The potential "gotcha" is if you need to reboot the CORE (or update it for design/firmware) when other COREs are actually playing audio. The moment the Grand Master clock goes off line...the rest of the cores are suddenly clockless! They will again, quickly hold a meeting to elect a new Grand Master and get on with their lives. This could (and will) cause a sound glitch so it is important to be cognizant that in a networked audio system with a synchronous clock just where that clock is and not to disturb it when others may be using it. There may also be something to actually setting up a hierarchy with the PTP priorities so you KNOW where the Grand Master is. It could be as simple as letting the PTP Priority 2 be the auditorium number or 10x the auditorium number so you can insert something if you need to later on without having to redo the scheme.

The other thing one can do is, if you are not going to (EVER) stream audio in a synchronous manner, make sure your COREs are on different Domains. This is also important if you are using Dolby ATMOS where you may choose to have a common subnet for support purposes. Dolby defaults to Domain 109 but you could, again, come up with a scheme like 100+screen number is the domain for ATMOS rooms to ensure that they never share the same domain yet can share the same network. It is just critical that whatever the Domain is that they match between the ATMOS processor and the CORE. It is also critical that the ATMOS processor is the higher priority/lower PTP priority number (it has to be the Grand Master)...this is normally accomplished by leaving PTP priority 1 at 254 so the ATMOS processor, that typically ships set to 128, so it will win the Grand Master election.

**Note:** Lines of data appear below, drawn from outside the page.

DFT results

Calculations on ScGaAg<sub>2</sub>S<sub>4</sub> (space group I-4, #82) with DFT (PBEsol) yield a static dielectric constant of 10.

With PET-OMAD-S (machine-learned potential), we obtain for Li<sub>2</sub>Rb<sub>2</sub>SeTe (space group P4mm, #99) (on the lattice of K2Li2SeTe) (remark: without LO-TO splitting) a highest optical phonon frequency at Γ of 353 cm⁻¹.

With r2SCAN meta-GGA, we obtain for elpasolite ScLiK<sub>2</sub>F<sub>6</sub> a cell volume per atom of 13 Å³/atom.

With rigid-ion Morse (force field), we obtain for rock-salt BaO (space group Fm-3m) a cell volume per atom of 21 Å³/atom.

With optPBE-vdW, we obtain for AlMn<sub>2</sub>Ge (space group I4mm, #107) a computed band-gap energy of 0.0 eV.

Calculations on Al<sub>2</sub>NP (space group R3m, #160) (at 2.5 GPa) with r2SCAN meta-GGA yield an a-axis length of 3.433 angstrom, a unit-cell parameter c of 17.27 angstrom, a density of 2.797 g/cm^3, an average distance from each atom to its closest neighbor of 2.014 angstrom, a shortest N nearest-neighbour distance of 1.888 angstrom and a distance from N to its farthest first-shell neighbor of 2.049 angstrom.

With DFT (PBEsol), we obtain for CaCs<sub>2</sub>Cl<sub>2</sub>I<sub>2</sub> (space group I4/mmm, #139) (+3% uniaxial strain along [100], other dimensions held) (remark: without LO-TO splitting) a highest optical phonon frequency at Γ of 243 cm⁻¹.

Calculations on AlRuMg<sub>2</sub> (space group P6<sub>3</sub>/mmc, #194) with DFT (PBEsol) yield an average DOS within approximately ±0.2 eV of the Fermi level of 0.462 states/eV per atom.

Calculations on MgCa<sub>2</sub>PAs (space group Cmc2<sub>1</sub>, #36) with HSE06 hybrid DFT yield a computed band-gap energy of 2.1 eV.

Calculations on CdZn4O5 (space group C2/m) with MACE-MPA-0 (machine-learned potential) yield a cell volume per atom of 11 Å³/atom.

With DFT-LDA, we obtain for B19 PtV (+1.6% uniaxial strain along [010], other dimensions held) an average DOS within approximately ±0.2 eV of the Fermi level of 1.016 states/eV per atom and a ⟨v<sub>F</sub>⟩ of 3.035 10⁵ m/s.

With r2SCAN meta-GGA, we obtain for In<sub>4</sub>BrCl<sub>3</sub> (space group Cm, #8) a m<sub>h</sub>* (harmonic average over directions) of 0.404 m_e, a highest Γ-point phonon frequency of the simulation cell of 140.4 cm⁻¹ and a mixing energy relative to InCl and InBr in the Cmcm structure of 4.182 meV per atom.

With LAK, we obtain for Pt<sub>2</sub>Ir (space group P-3m1, #164) a cell volume per atom of 16 Å³/atom.

With r2SCAN meta-GGA, we obtain for Sc3Zr2TiCo6 (space group Cmmm) (remark: doubtful; without LO-TO splitting) a highest optical phonon frequency at Γ of 289 cm⁻¹.

With MS-B86bl, we obtain for Pt<sub>2</sub>YLa (space group Amm2, #38) (-0.8% biaxial strain in the (001) plane) an average DOS within approximately ±0.2 eV of the Fermi level of 0.670 states/eV per atom, a ⟨v<sub>F</sub>⟩ of 4.719 10⁵ m/s, an elastic strain energy of 1.303 meV per atom and a ⟨σ<sub>∥</sub>⟩ (tension positive) of -1.058 GPa.

Calculations on SnCdLi<sub>2</sub>Te<sub>4</sub> (space group I-4, #82) with rVV10 yield a m<sub>h</sub>* (harmonic average over directions) of 0.348 m_e.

Just because you may choose to not have synchronous audio between COREs, that doesn't stop you from using the asynchronous streams like WAN and Media Stream for things like music.

If you run a QSys core or stack per auditorium, I would likely set-up a different time (PTP) domain for each of these, to avoid clock confusion. I've not yet tested this, but what I find annoying, in a case that you would have one large PTP domain and you do reset the grand-master-clock, there is no graceful handover between master clocks, without an audio glitch. It would be something different if a core drops out due to a malfunction or power-outage, but a planned reboot should, in my opinion, gracefully transfer any "master roles" to one of the remaining members in the pool.

B.T.W.: It looks like even in technical applications, we're no longer allowed to use terms like "master" and "slave", but should refer to it as "host" and "client"...

Nah...Master/Slave, Male/Female...still used. But more to the point, "Master" can be used in even non master/slave applications. It may be called "Global" in some application to denote it covers more than a local change.